Updated

A probation officer assigned to a teenager charged with killing the University of North Carolina's student body president was handling 127 cases without benefit of training, state corrections officials said Wednesday.

A state investigation into the case also found that Laurence Lovette never met with probation officer Chalita Thomas, while the other defendant in the killing, Demario Atwater, had his probation cases handled by 10 different officers.

"This is a dark cloud over our agency," said Robert Lee Guy, director of the state Division of Community Corrections.

Guy said no one has been fired but three senior probation and parole officials in Wake County have been reassigned. Other temporary and permanent disciplinary actions may be forthcoming, he said.

Lovette, 17, and Atwater, 21, both of Durham, are charged with first-degree murder in the March 5 slaying of Eve Carson, who was found shot to death on a street not far from the university's campus in Chapel Hill.

Lovette also is charged in the fatal shooting of a Duke University graduate student.

Lovette pleaded guilty to misdemeanor larceny and breaking and entering on Jan. 16 in Durham, received a two-year suspended sentence and was placed on probation.

In the six weeks that followed, authorities in Durham arrested Lovette several times and charged him with nine different crimes, including burglary, car theft, breaking and entering, and resisting arrest.

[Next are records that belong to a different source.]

Values estimated by a neural network (not calculations).

Compound	Space group	Theory	Longitudinal sound velocity [km s⁻¹]
Gd2NiFeO5	P21/c	ML-r²SCAN+U	5.42
BaMg2ZnIn	I4mm	ML-r2SCAN	3.71
Ti15Bi14BN9	P3m1	ML-r2SCAN	3.39
Sn5S7	C2/m	ML-r²SCAN+rVV10	3.53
Estimates, from a fitted model

Columns: ML-estimated E_g [electron volts]; ML-estimated bulk modulus B [GPa]; ML-estimated Debye temperature [kelvins]
TlPd2Cl3, 1.84 25 140
hafnium zirconium selenide Hf0.4Zr0.6Se2 (P-3m1), 1.04 35 207
NbCsS2O7, 3.80 22 259
LaSeBO2, 3.34 46 235
PbSe0.91S0.09, 0.23 52 167
Ba2.55Sr0.45Dy2P4S16, 3.32 35 246
SrLu2O4 (strontium lutetium oxide), 5.36 130 388
As2I4O13, 3.38 34 247
Tb4AlSe9Sb, 1.53 59 229
potassium cesium lanthanum bromide K1.88Cs0.12LaBr5, 5.16 18 158
K3Ag9P4S16, 2.70 38 207
I-4 Ag2MgGeS4, 2.68 58 244
copper iron manganese oxide CuFe0.95Mn0.05O2, 1.29 150 421
YbO2 (ytterbium dioxide), 3.45 180 399
copper gallium indium telluride CuGa0.9In0.1Te2 (I-42d), 1.26 49 224
PbCd6Se4I6, 2.25 24 136
Ba0.5Ca0.5SO4, 8.27 54 368
AlBaSiI, 1.49 34 220
calcium europium tin oxide Ca6Eu2Sn3O15, 3.49 130 466
Li4Si2PtPb2S9, 1.92 44 246
Bi0.98Dy0.02AsO4, 3.53 120 327
cesium praseodymium bromide Cs3PrBr6, 5.15 13 115
Mn2CoSbS5, 1.27 48 278
B4.28N0.066C0.594Si0.06, 1.77 200 1192
Li1.74In2Ag0.26GeS6, 3.06 36 263
NaInS0.31Se1.69, 2.57 40 226
CeSiMgH, 0.52 61 371
rubidium lutetium molybdenum oxide RbLuMo2O8, 3.87 39 251
Yb4TiSe4O4, 0.88 90 255
PrSeF, 2.27 90 312
In6S6.75O0.25, 1.05 47 228
Ga4YSbS9, 2.46 40 268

He was released after each arrest.

The investigation found that Thomas was working in an atmosphere of constant staff vacancies, case reassignments and a lack of training, the report said. Officials said those conditions led to a variety of deficiencies in the probation case.

The state investigation found that Atwater's probation cases were passed to 10 different staff members who failed to follow procedures between 2005 and 2008. Atwater was twice ordered to be placed under intensive probation, which includes mandatory curfews, weekly contact and warrantless searches, but the officers handling his case never did so.

"It's flat out embarrassing. It's totally unacceptable by our standards — by any agency's standards," Guy said.

Carson was killed a few days after Atwater was first scheduled to appear on a probation violation resulting from firearms charge to which he had pleaded guilty eight months earlier. He was sent to the wrong courtroom and the probation hearing was delayed.

Atwater could face the death penalty if convicted of Carson's death; Lovette cannot be executed because of his age.

Lovette and another man are charged in the killing of Duke University graduate student Abhijit Mahato, who was found shot to death Jan. 18 in his apartment in Durham — just two days after he was first placed on probation.